Meet a teacher – Katherine Osborne
Katherine Osborne is a Senior Lecturer in Musical Performance and teacher of opera. Although she was born and raised in New Orleans, the capital of jazz, her heart has been in classical music since childhood.
– I do like jazz and rock too. My parents had a lot of good records in all kinds of genres. My father is an amateur classical oboist. I think he inspired me to go in the classical direction.”
For a long time she thought about leaving the USA to experience something new. She got her chance when a colleague invited her to teach at a summer opera academy in Härnösand, a coastal town in the middle of Sweden.
– I had a lovely time there and gladly returned four times. I even met students in Härnösand who are now studying here in Piteå. I was not sure I wanted to move to Piteå at first. After all, it’s a big decision to move abroad. What convinced me were the students and teachers here at the School of Music who made me feel so welcome. And I love walking along the water and through the forests!”
Thanks to the relatively small size of the programme, its general approach and the open attitude among her colleagues, Osborne feels she has the freedom to design a scheme that best fits each individual student. Experimentation is a vital part of her teaching method.
– My method is derived from my own experience as a student. As a singer you spend a lot of time trying to figure out what your instrument is and can do. When I began, I had no idea what my voice was or how I wanted it to develop. I think that’s pretty common!”
In the first year the students spend a lot of time just trying out sounds and experimenting with what they can do with their voice.
– The voice is such a versatile instrument that there’s a risk you can get stuck with one concept of your sound that might be limiting. Singing sounds so different inside of our heads than when it emerges into the concert hall! Classical singers may find a tone that they like but that does not mean it will carry over an orchestra or sustain them through an entire performance. We have to keep our minds open and let our voices change and develop with time and experience.”
– That’s why we also spend lecture and discussion time learning about singing voice anatomy, physiology, acoustics, and health. We have to really know our instruments to master them!”
During a performance anything can happen, thus the students must learn to cope with distraction. Therefore, Katherine Osborne has a number of methods to challenge their concentration during practice.
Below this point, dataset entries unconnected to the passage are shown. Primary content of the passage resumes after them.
Relaxed surfaces of LaNdIrRhO6 (R3)

Miller indices refer to the conventional cell with roughly a = 5.8 Å, c = 12.8 Å. A slab's termination, or an adsorbate's site, needn't be the most stable one. Unless it was free, the lattice is the bulk crystal's, which may come from another functional.

A (11-20) slab (4 Ir, 4 La, 4 Nd, 24 O and 4 Rh atoms), relaxed in r2SCAN with the first 16 atoms held:
40
Lattice="5.4021 0 0 -0.7975 7.8764 0 0 0 26.7356" pbc="T T F"
O -0.517 5.89 11.398
La 2.478 1.95 11.943
Rh 4.974 3.915 11.943
Nd 2.057 5.871 11.943
Ir 4.575 7.853 11.943
O -0.181 1.948 12.515
O 3.339 4.339 13.128
O 0.852 7.499 13.08
O 0.681 4.367 13.607
O 3.568 7.563 13.719
O 2.583 1.951 14.292
Nd 5.157 1.933 14.837
Ir 2.273 3.915 14.837
La 4.78 5.889 14.837
Rh 1.874 7.853 14.837
O 2.121 5.886 15.409
O 3.675 7.675 8.037
O 0.473 3.963 8.064
O 2.426 1.898 8.46
Nd 5.158 1.871 8.828
La 4.709 5.805 9.042
Rh 2.804 0.009 9.121
Ir 2.144 3.705 9.15
O 2.21 5.796 9.582
O 1.013 0.433 10.242
O 3.921 3.336 10.253
O 3.63 0.137 10.963
O 1.342 3.793 10.962
O 0.901 0.19 15.821
O 3.997 3.7 15.821
O 1.158 3.356 16.454
O 3.701 0.436 16.569
O -0.332 5.948 17.234
Ir 0.117 0.145 17.647
Rh 4.866 3.887 17.64
Nd 2.062 6.1 17.713
La 2.489 2.086 18.007
O 5.143 1.967 18.311
O 3.146 4.253 18.635
O 0.945 7.857 18.793

A (0001) slab (6 Ir, 6 La, 6 Nd, 36 O and 6 Rh atoms), relaxed in r2SCAN with the first 22 atoms held:
60
Lattice="5.7871 0 0 0 10.0236 0 0 0 28.3746" pbc="T T F"
Rh 0 3.341 12.065
Rh 2.894 8.353 12.065
La 2.894 1.671 13.133
La 0 6.682 13.133
O 5.242 1.735 13.216
O 1.664 3.672 13.216
O 4.669 4.617 13.216
O 2.348 6.747 13.216
O 4.557 8.684 13.216
O 1.775 9.628 13.216
Ir 0 0 14.187
Ir 2.894 5.012 14.187
Nd 0 3.341 15.227
Nd 2.894 8.353 15.227
O 4.079 0.326 15.287
O 1.136 1.317 15.287
O 3.466 3.369 15.287
O 1.185 5.338 15.287
O 4.03 6.328 15.287
O 0.572 8.381 15.287
Rh 2.894 1.671 16.31
Rh 0 6.682 16.31
Rh 5.553 0.095 8.359
O 4.139 1.287 8.458
O 5.366 8.173 8.526
La 5.694 3.592 8.92
O 4.496 5.48 8.909
O 2.159 3.33 9.01
O 1.655 6.214 8.951
La 2.875 8.086 9.006
O 1.612 0.149 9.086
Ir 2.808 1.619 9.828
Ir 5.743 6.742 9.876
Nd 2.831 4.946 10.707
O 4.147 2.963 10.769
O 3.957 7.05 10.923
O 3.522 0.012 10.979
O 0.487 5.057 10.997
O 1.123 7.99 11.072
O 1.28 1.944 11.158
Nd 0.056 10.015 11.227
O 4.45 8.055 17.194
La 5.736 0.001 17.255
O 4.628 2.049 17.307
O 2.315 0.022 17.449
O 1.832 2.918 17.48
O 5.347 5.01 17.454
La 2.956 5.066 17.655
O 1.575 7.089 17.668
Ir 0.036 3.253 18.515
Ir 2.977 8.4 18.59
Nd 2.89 1.903 19.344
Nd 0.117 6.396 19.44
O 3.647 6.705 19.403
O 4.136 9.865 19.412
O 4.142 3.754 19.461
O 1.27 4.486 19.515
O 0.488 1.795 19.817
O 1.632 8.681 19.956
Rh 0.219 9.875 20.117

A (10-14) slab (4 Ir, 4 La, 4 Nd, 24 O and 4 Rh atoms), relaxed in r2SCAN with the first 16 atoms held:
40
Lattice="5.7871 0 0 0 7.9167 0 0 0 25.9042" pbc="T T F"
Nd 2.894 0.859 11.542
O 5.215 0.868 11.608
Rh 0 2.85 11.56
La 2.894 4.833 11.566
Ir 0 6.808 11.56
O 0.545 4.823 11.671
O 4.123 3.188 12.71
O 1.708 7.123 12.663
O 1.118 2.391 13.216
O 4.651 6.287 13.195
Ir 2.894 2.578 14.247
Nd 0 4.545 14.229
Rh 2.894 6.536 14.248
La 0 0.602 14.253
O 2.322 4.554 14.295
O 3.439 0.593 14.358
O 4.85 6.916 7.902
O 0.905 3.044 8.007
O 2.642 5.03 8.417
La 5.691 1.112 8.873
Nd 0.112 5.111 8.856
Rh 3.114 6.951 8.87
Ir 2.677 3.206 8.986
O 3.356 1.141 9.148
O 1.196 7.139 9.873
O 4.516 3.556 9.989
O 1.625 2.403 10.481
O 3.962 6.712 10.652
O 1.048 6.623 15.147
O 4.54 2.963 15.286
O 1.622 1.944 15.805
O 4.051 6.224 15.954
O 0.459 4.41 16.666
Rh 5.561 2.316 16.875
La 2.78 4.377 16.937
Ir 0.175 6.468 16.894
Nd 3.008 0.414 16.967
O 5.475 0.412 17.363
O 3.789 2.476 17.832
O 1.896 6.539 17.898

A (01-15) slab (5 Ir, 5 La, 5 Nd, 30 O and 5 Rh atoms), relaxed in r2SCAN with the first 17 atoms held:
50
Lattice="5.7871 0 0 2.8936 9.3697 0 0 0 26.803" pbc="T T F"
O 1.664 3.684 11.529
Ir 2.894 5.319 11.787
O 4.03 6.991 12.171
La 2.894 1.862 12.361
O 5.242 1.958 12.406
O 6.972 6.107 12.62
Rh 5.787 7.77 12.923
O 1.775 0.059 13.371
Nd 5.787 4.3 13.471
O 3.466 4.353 13.512
O 7.451 8.586 13.799
Ir 5.787 0.851 14.058
O 1.136 2.523 14.442
La 2.894 6.764 14.632
O 5.242 6.859 14.677
O 4.079 1.639 14.891
Rh 2.894 3.302 15.193
O 2.735 1.763 7.841
La 0.455 1.424 8.006
O 4.184 5.677 8.328
O 4.911 8.364 8.52
Rh 3.197 7.37 8.726
O 6.366 3.625 8.834
O 7.825 9.131 8.919
Nd 2.96 3.894 9.086
Ir 3.037 0.451 9.402
La 5.69 6.325 9.945
O 2.244 6.199 10.043
O 4.023 2.061 10.101
O 1.275 1.145 10.308
Rh 5.829 2.816 10.644
O 4.682 4.495 11.069
O 6.321 8.699 11.132
Nd 2.831 8.834 11.322
O 1.701 4.949 15.484
Nd 5.834 9.067 15.678
O 3.503 9.36 15.787
O 4.599 4.225 15.964
Ir 5.881 5.848 16.414
O 7.223 7.419 16.63
O 2.33 2.496 17.019
La 5.797 2.461 17.024
O 4.141 6.663 17.111
Rh 3.118 8.41 17.571
Nd 2.993 4.717 17.873
O 6.481 4.743 17.958
Ir 3.251 1.148 18.204
O 4.713 9.34 18.331
O 4.943 0.437 18.524
O 4.178 2.887 18.62

A (2-1-13) slab (5 Ir, 5 La, 5 Nd, 30 O and 5 Rh atoms), relaxed in r2SCAN with the first 17 atoms held:
50
Lattice="5.4021 0 0 2.3023 9.5323 0 0 0 26.993" pbc="T T F"
Nd 2.057 2.426 11.39
Rh 1.874 5.88 12
La 7.082 9.33 12.602
O 4.424 8.808 12.836
O 5.641 4.976 12.876
O 2.984 4.551 13.099
Ir 4.575 3.245 13.196
O 0.852 2.063 13.342
O 1.786 7.192 13.573
O 3.568 1.508 13.665
Nd 4.359 6.688 13.781
Rh 1.874 0.61 14.391
La 1.68 4.06 14.993
O 4.424 3.538 15.227
O 2.541 9.238 15.267
O 5.286 8.813 15.49
Ir 6.877 7.507 15.586
O 5.107 0.182 8.054
La 2.312 0.71 8.064
O 3.486 5.641 8.172
O 6.372 5.56 8.335
O 3.724 2.78 8.441
Ir 2.35 4.186 8.605
O 4.572 8.121 8.816
Nd 2.15 7.512 8.912
O 1.204 2.472 9.061
Rh 4.896 1.549 9.581
La 4.871 5.111 10.018
O 3.248 0.668 10.387
O 1.846 4.512 10.504
O 0.688 0.361 10.764
Ir 4.516 8.505 10.808
O 6.251 7.351 10.909
O 4.573 2.94 11.142
O 3.539 6.751 11.206
O 3.022 6.154 15.662
O 1.832 1.771 15.979
O 5.833 5.805 16.041
Nd 4.255 1.422 16.131
Rh 4.167 5.175 17.017
La 3.84 9.017 17.444
O 6.875 8.345 17.499
O 4.235 6.785 18.245
O 5.449 1.562 18.306
Nd 6.598 6.271 18.282
Ir 1.505 2.877 18.428
O 5.399 4.2 18.472
O 2.729 4.44 18.477
O 2.695 1.323 18.585
Rh 3.943 2.838 18.652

– For example, I can ask the piano accompanist to skip a measure or ask other singers to make unexpected noises or movements. We often sing in different spaces to experience new acoustics. Once I threw a necktie at a student who, without blinking, caught it with one hand and integrated it into his acting. I want my students to reach the point where they can say: ‘Nothing can throw me off!’”
Learning how to communicate with different singing and instrumental ensembles is also a vital part of the training. You must be able to listen to the timbre of different instruments while you sing to coordinate the vocal line with the ensemble, and know which one is the most important to follow at different times. While doing that, you must communicate with your scene partner and with the conductor.
As an opera singer, you must also be skilled in stage acting and theater techniques. Katherine Osborne thinks that most students today have watched far more acting on a movie screen than in live theater, so stage acting can feel unnatural at first. In a movie you can do close-ups and communicate with small gestures, but on a big stage with an audience seated farther away you have to make everything bigger.
– In September 2020 we had a guest instructor working with the students on the art of gesture in Baroque opera, which are very dance-like and fluid. By studying this older form of gesture, students find a wider vocabulary of movements to choose from in their scenic work.”
One of the best things about The School of Music in Piteå according to Katherine Osborne is its open atmosphere.
– Here you will discover a supportive environment where you are encouraged to experiment with your voice without labelling such experimentation as ‘mistakes’. That is a vital part of my teaching. Perfect is the enemy of good. It is challenging, but not so full of competition that you can’t take a chance and still feel safe. You have to get lost to find yourself.